A cat with its own iPad to play games on. I guess I shouldn't be surprised.
iPad 2 was released in 2011, "a few years back" is an entire decade. It received its last OS update in 2019, eight years later, which is not bad at all. Picture trying to use a PC from 1994 in the year 2008.
> Picture trying to use a PC from 1994 in the year 2008.

With all respect to PCs, my HP Pavilion DV6000 from 2006 works acceptably with Windows 10 once it got SSD.

Most other devices can be used until they wear out, or for longer if it's reasonable to replace worn parts.

This should be possible with computers too.
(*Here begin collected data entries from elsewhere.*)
Simulation summary

- gaseous SnCl4(PMe3), name: tetrachloro(trimethylphosphine)tin: binary-encounter-Bethe (BEB) theory on Hartree-Fock orbitals with an ωB97M-V threshold (remark: not checked against measurements) electron-impact ionization rate coefficient (Maxwellian electrons, kT = 2 eV) 4.7e-16 m³/s, electron-impact ionization rate coefficient (Maxwellian electrons, kT = 3 eV) 4.5e-15 m³/s, electron-impact ionization rate coefficient (Maxwellian electrons, kT = 5 eV) 3.3e-14 m³/s, electron-impact ionization rate coefficient (Maxwellian electrons, kT = 10 eV) 1.8e-13 m³/s
- gas-phase dissociative electron attachment e⁻ + SiMe(OMe)2 → SiMe(OMe)⁻ + OCH3: B2GP-PLYP-D3(BJ)//ωB97X-D3(BJ) (remark: not checked against measurements) thermochemical threshold energy at 0 K 3.31 eV
- ZrO2 in the polar orthorhombic Pca2_1 structure with Ca replacing 3.12% of the cations and O vacancies on 1.56% (compensating) and 1.56% (uncompensated) of the O sites, stress-free, single Zr31CaO62 special quasirandom structure, lowest-barrier path found without constraints for polarization reversal in 32 formula units: GGA-PBEsol (remark: not checked against measurements; a path that begins at a vacancy wasn't tried) switching barrier 29.8 meV per formula unit
- amorphous In-Ga-Zn-O (In:Ga:Zn = 1:3:2), O atom (bonded to 1 In and 2 Zn; 3.81 Å from the defect) at an O vacancy holding one H (charge +1; as H on metal; the missing O was bonded to 2 Ga and 1 Zn; nearest metals Ga at 1.9 Å, Zn at 1.9 Å, Ga at 2.4 Å, Ga at 3.7 Å and Zn at 3.9 Å): LAK on r²SCAN geometries (remark: such values missed their lab check; a learned potential made the glass) quadrupole coupling C_Q of ¹⁷O 3.86 MHz
- naldrettite (Pd2Sb), r2SCAN cell and atomic positions, with b > c > a: LAK ballistic conductance per area (across the (001) plane) 0.253 ×10¹⁵ S/m², ballistic conductance per area (across the (100) plane) 0.282 ×10¹⁵ S/m², ballistic conductance per area (across the (010) plane) 0.256 ×10¹⁵ S/m², ballistic conductance per area (across the (110) plane) 0.282 ×10¹⁵ S/m², ballistic conductance per area (across the (101) plane) 0.275 ×10¹⁵ S/m², ballistic conductance per area (across the (011) plane) 0.256 ×10¹⁵ S/m²
- gaseous ReF4⁺, triplet, cation of: rhenium tetrafluoride: ωB97X-D3(BJ) Hirshfeld charge on the Re atom 1.22 e, Hirshfeld charge on each F atom -0.06 e, Hirshfeld spin population on the Re atom 1.45, Hirshfeld spin population on each F atom 0.14
- tetragonal (P42/nmc) Hf0.5Zr0.5O2:Al with Al at a cation-site fraction of 12.5% and compensating V_O at an O-site fraction of 3.12%, cell and ions relaxed to zero stress, single Hf14Zr14Al4O62 SQS cell: HSE06 on r²SCAN+rVV10 geometries (remark: the same calculation in r2SCAN+rVV10 missed its lab check; the polar phase is strongly distorted; a more distorted form of the stress-free polar phase is lower; the tetragonal cell is distorted, and is tetragonal only on average) energy relative to the polar Pca21 phase -57.8 meV per formula unit
- Al3Zr [I4/mmm, No. 139], randomly distributed Zr vacancies, tetragonal D0_23, overall defect site fraction 12.0/100, or 48% on the zirconium sublattice: GGA-PBEsol (remark: a cell changed shape, which a film might not allow) root-mean-square displacement of the atoms from their lattice sites 0.14 Å, largest principal strain against the perfect crystal at equal volume (in any cell, uncertain by up to 2 points) 5.3 %
- hydroxyl-terminated MgO(111) slab (13.1 bridging OH/nm²) that has adsorbed 6.6 HF/nm², simulation cell with a 0.92 nm² cross-section parallel to the surface: RPBE//r²SCAN+rVV10 (remark: a rebuilt layer, which a real surface needn't reach) shift of the vacuum level from the unmodified surface (against the potential deep in the slab) 2.01 eV
- Ta3N5 [Cmcm], Br on N's site, on the 8f site with 3 Ta neighbours at a mean 2.01 Å: DD-RSH-CAM + a hydrogenic model with r²SCAN's band mass transition level above valence band (+2/+1) 2.29 eV, transition level below conduction band (+2/+1) 0.01 eV, transition level above valence band (+1/0) 2.30 eV, transition level below conduction band (+1/0) 0.00 eV
- tetragonal (P42/nmc) HfO2 with Ti on 9.38% of the cation sites, stress-free, one quasi-random Hf29Ti3O64 cell: r²SCAN (remark: the same calculation in r2SCAN+rVV10 missed its lab check; the tetragonal cell is distorted, and is tetragonal only on average; the cell is held, and may deform if free; linear only in small fields) mean static permittivity (at fixed strain) 53.1, lowest principal static permittivity (at fixed strain) 18.1, middle principal static permittivity (at fixed strain) 52.3, highest principal static permittivity (at fixed strain) 88.9
- low-density a-InGaZnO4 (ρ = 4.75 g/cm³), In atom (bonded to 5 O at 2.03 to 2.32 Å), pristine, quenched model 4: LAK on r²SCAN geometries (remark: such values missed their lab check, which had only other elements; a learned potential made the glass) quadrupole coupling C_Q of ¹¹⁵In 281 MHz
- hydroxylated bixbyite In2O3(111), with 3.4 bridging OH per nm², C atom (in C9H24HfN3; bonded to 3 H and N; C-N 1.45 Å) of the adsorbed product of the step O-H* + Hf(NEtMe)4 → O-Hf(NEtMe)3* + HNEtMe, coverage 0.56 per nm²: r²SCAN ΔSCF on r²SCAN+rVV10 geometries (remark: its lab check passed, but had no case like this; the product may have lower forms) core-level C 1s binding energy (from the vacuum level of the adsorbate-free surface, calibrated to one measured line) 289.51 eV
- missing oxygen atom in amorphous Ga-Zn oxide with an Ga-to-Zn atomic ratio of 2:1, model 5 (168 atoms/cell): r²SCAN + transition-state theory (remark: a learned potential made the glass; not checked against measurements; a lower path may be missing) log10 of the defect's diffusivity in cm²/s (charge +2, at 100 °C) -20.8, log10 of the defect's diffusivity in cm²/s (charge +2, at 200 °C) -17.0, log10 of the defect's diffusivity in cm²/s (charge +2, at 300 °C) -14.6, log10 of the defect's diffusivity in cm²/s (charge +2, at 400 °C) -12.9
- NiSi [Pnma], free-standing 1.79 nm thick (100) film, 28 atomic layers, both faces Si-terminated and cut 0.87 Å above the next Ni layer: PBEsol on rescaled r²SCAN geometries (remark: not checked against measurements) excess energy over the bulk crystal (0 K) 0.202 eV/atom, excess energy per nominal surface area (0 K) 2.45 J/m²
- molecular O2 interstitial defect in amorphous InGaO (In/Ga = 1/1), at a void-edge site hosting molecular O2 (S = 1) at q = 0, neither O coordinated to a metal: DD-PBE0 (remark: a learned potential made the glass; not checked against measurements, and a related check on crystals missed; one site in one model) effective correlation energy U -0.17 eV
- the aqueous cleavage of the Ge-O bond of Ge(OH)3-OGeH3 (a cluster model of GeO2) by acid hydrolysis with H3O⁺, 3 further explicit waters, etchant at 1 mol/L, associative path: ωB97M-V/C-PCM//B3LYP-D4 (remark: this method missed its lab check; the change with temperature is unreliable; probably too high, as the hydronium must stay beside the bond) log10 of the Eyring rate per bond in s⁻¹ (80 °C, 1 mol/L of etchant) 0.5, log10 of the Eyring rate per bond in s⁻¹ (160 °C, 1 mol/L of etchant) 0.6
- In-Zn-O in the amorphous phase (In:Zn at. ratio 1:5), O atom (bonded to 4 Zn at 1.91 to 2.06 Å), pristine, quenched model 2: r²SCAN with semicore states (remark: such values missed their lab check; a learned potential made the glass) quadrupole coupling C_Q of ¹⁷O -2.00 MHz
- the gas-phase dissociative ionization e⁻ + GaH3(NMe3) → GaH2(NMe3)⁺ + H + 2 e⁻: CCSD(T)//ωB97X-D3(BJ) (remark: not checked against measurements) thermochemical threshold energy at 0 K 8.89 eV
- gas-phase dissociation SiCl2(NHMe2) → SiCl2 + HNMe2: r²SCAN-D4//ωB97X-D3(BJ) (remark: not checked against measurements) bond dissociation energy at 0 K 1.23 eV
- gaseous TaCl4(NHMe)⁻, doublet, anion of: tetrachloro(methylamido)tantalum: ωB97X-D3(BJ) Hirshfeld charge on the Ta atom 0.44 e, least positive Hirshfeld charge on one Cl atom -0.35 e, most positive Hirshfeld charge on one Cl atom -0.28 e, Hirshfeld charge on the methylamido ligand -0.21 e, Hirshfeld spin population on the Ta atom 0.79, lowest Hirshfeld spin population on one Cl atom 0.01
- Ga-Zn-O in the amorphous phase (Ga:Zn at. ratio 1:1), O atom (neighbours Ga at 1.90 Å (which has 4 O), Zn at 1.96 Å (3 O), Zn at 1.99 Å (3 O), Zn at 2.00 Å (4 O); 2.55 Å from the defect) at an O vacancy (charge +1; the missing O was bonded to 1 Ga and 3 Zn; nearest metals Zn at 1.9 Å, Zn at 1.9 Å, Ga at 2.0 Å, Zn at 2.1 Å and Zn at 3.7 Å): HSE06 on r²SCAN geometries (remark: not checked against measurements; a learned potential made the glass; this form is never the stable one in HSE06) isotropic ¹⁷O hyperfine coupling -63.7 MHz, principal ¹⁷O hyperfine value (smallest in size) -53.2 MHz, principal ¹⁷O hyperfine value (middle in size) -53.6 MHz, principal ¹⁷O hyperfine value (largest in size) -84.1 MHz
- 4H-SiC(0001) with a monolayer of H (one on each outermost Si atom), etch step (*C)3SiH + F(g) → (*C)3Si• + HF(g) (F• taking H), computational cell spanning 0.98 nm² in the surface plane: r²SCAN+rVV10 (remark: this method missed its lab check on barriers; a lower path may exist; no saddle was found; on the hexagonally stacked one of this polytype's two terraces; semilocal DFT tends to lower or remove radicals' barriers) activation barrier (from the start of the path) 0.00 eV, overall barrier (largest rise from any state to a later one, desorption included) 0.21 eV
- gas-phase dissociative ionization e⁻ + InMe2(CF3) → InMe2⁺ + CF3 + 2 e⁻: r²SCAN-D4//ωB97X-D3(BJ) (remark: not checked against measurements) thermochemical threshold energy at 0 K 8.43 eV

What are "most other devices"? I can't think of any electronics I own that are still usable after 10-15 years besides Apple hardware.

Your average PC build will be completely outdated after ~5 years, suffer some type of hardware failure, or have nearly all of it's software (BIOS, OS, drivers) dead and unsupported by then. It is then only usable by enthusiasts / developers, and ends up in a landfill otherwise.

> Your average PC build will be completely outdated after ~5 years, suffer some type of hardware failure, or have nearly all of it's software (BIOS, OS, drivers) dead and unsupported by then. It is then only usable by enthusiasts / developers, and ends up in a landfill otherwise.

This might have been true 20 years ago, it really no longer is. My main personal computer has a CPU that was released in 2014. I got it for free from a company that was getting rid of it, I guess they could justify getting better machines. I replaced the HDD with an SSD, but that's it. I don't know when the computer itself booted the first time since I'm not the first owner, but chances are that it's about 10 years old at this point.

I mostly use Debian, but Windows supports this computer just fine as well.

The main reason electronics become unusable these days is software bloat (e.g. going from Windows 10 to Windows 11), not the hardware, and a Windows PC still feels like it can last way longer than an iPad can.

Not that I disagree about hardware lifetime (also have an old machine running strong on Debian) but just FYI Windows 10 ends this year and Windows 11 doesn't support CPUs older than 2017.
Game consoles. People still game on the Playstation 4, which first came out in 2013.

Cars still work after 15 years and have plenty of electronics in them.

Phillips HUE bulbs from 2012 are still going.

All the apps that were released when the ipad was supported still work. Same with consoles.
But you can’t download them anymore. And if you need a new app, you also can’t download an older version that would work on your device.

Not to mention apps (usually banking apps) that plainly refuse to work if you aren’t running the last version.

> What are "most other devices"? I can't think of any electronics I own that are still usable after 10-15 years besides Apple hardware.

Literally everything else, that is not Apple hardware.

A couple Android phones, cameras, audio interfaces, controllers, chromecast, NAS, multiple arduino-style developer boards. All devices I’ve owned where either the hardware died or software became unsupported during the past decade. The only survivors are a PS4 and the Apple ones.
My relatives are still using a more than 15-year-old laptop with Debian just fine. My phone (Librem 5) will be receiving updates for its lifetime.
An ipad 2 is not a PC. 2011 PCs were fine eight years later, in 2019, and they are still fine in 2025. Maybe they are too weak for the some of the latest eyecandy games (not really tho), but there is no planned obsolescence, an Apple that actively makes their past products unusable.